Pryor — the former star of the 1980s sitcom Head of the Class — has created a show that incorporates poetry, song, and standup in an attempt to draw a portrait of a typical American girl growing up the child of atypical parents. (Her white, Jewish mother was the second of Richard Pryor’s seven wives.) While there is plenty of focus on growing up multiracial (and dysfunctional) in 1970s Southern California, Pryor offers very little in the way of fresh perspectives or engaging humor on that subject.


The first segment is built around a weak parody of the title song from the musical Cabaret in which the star asks, “What’s the big deal if I’m black and Jew? Life is fried chicken and latkes, too.”

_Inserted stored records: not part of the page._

Q: What does ML-DFT (r2SCAN) give for TaPt9Al2 [P4/mmm]?
A: The resistivity at 300 K is 32.2 μΩ cm.

Task: estimate the ML-PBEsol + SOC result for La2Ga2Pd3Pt [#65].
Answer: resistivity at 300 K 38.9 μΩ cm

Task: estimate the ML-DFT (r2SCAN) result for ScPd2Zn9 [#166].
Answer: resistivity at 300 K 28.3 μΩ cm

Q: What does ML-PBEsol + SOC give for Nb12V8Co6Mo9 [#123]?
A: The resistivity at 300 K is 35.6 μΩ cm.

Task: estimate the ML-DFT (r2SCAN) result for ScAuSn [#216].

It’s also the kind of show that thinks putting the words “meshugana” and “motherfucka” in a sentence is, by itself, hilarious. Although Pryor does possess a nice, warm velvety belt in her voice, neither her lyrics nor her stabs at confessional slam poetry are all that well-written.

This leaves us wanting to simply connect to her story, as well as that of her parents. But, here, too, she keeps us at arm’s length. She teases us with a revelation or two, like the story about her grandfather, who supposedly integrated Las Vegas nightclubs by seating Sammy Davis Jr. at a ringside table one night.


She also talks about the times that Miles Davis would drop by the house and play Baby Rain to sleep with his trumpet — or the claim that Richard’s infamous free-basing incident in 1980, which nearly killed him, was not an accident but a suicide attempt. These tantalizing bits, however, drop in out of nowhere and, just as quickly, disappear with little or no exploration.


Meanwhile, Pryor’s physical portrayals are largely one-dimensional cartoons. One exception to this is a monologue she delivers as an indomitable great-grandmother who was clearly no one to fool around with. “Richard Pryor is a kind and generous man,” declares the old woman during Rain’s childhood. “You can ask any hooker.”


Indeed, that story is just part of Pryor’s obviously fascinating but insufficiently excavated tale about the unusual women in this girl’s life who raised her in the absence of her legendary father.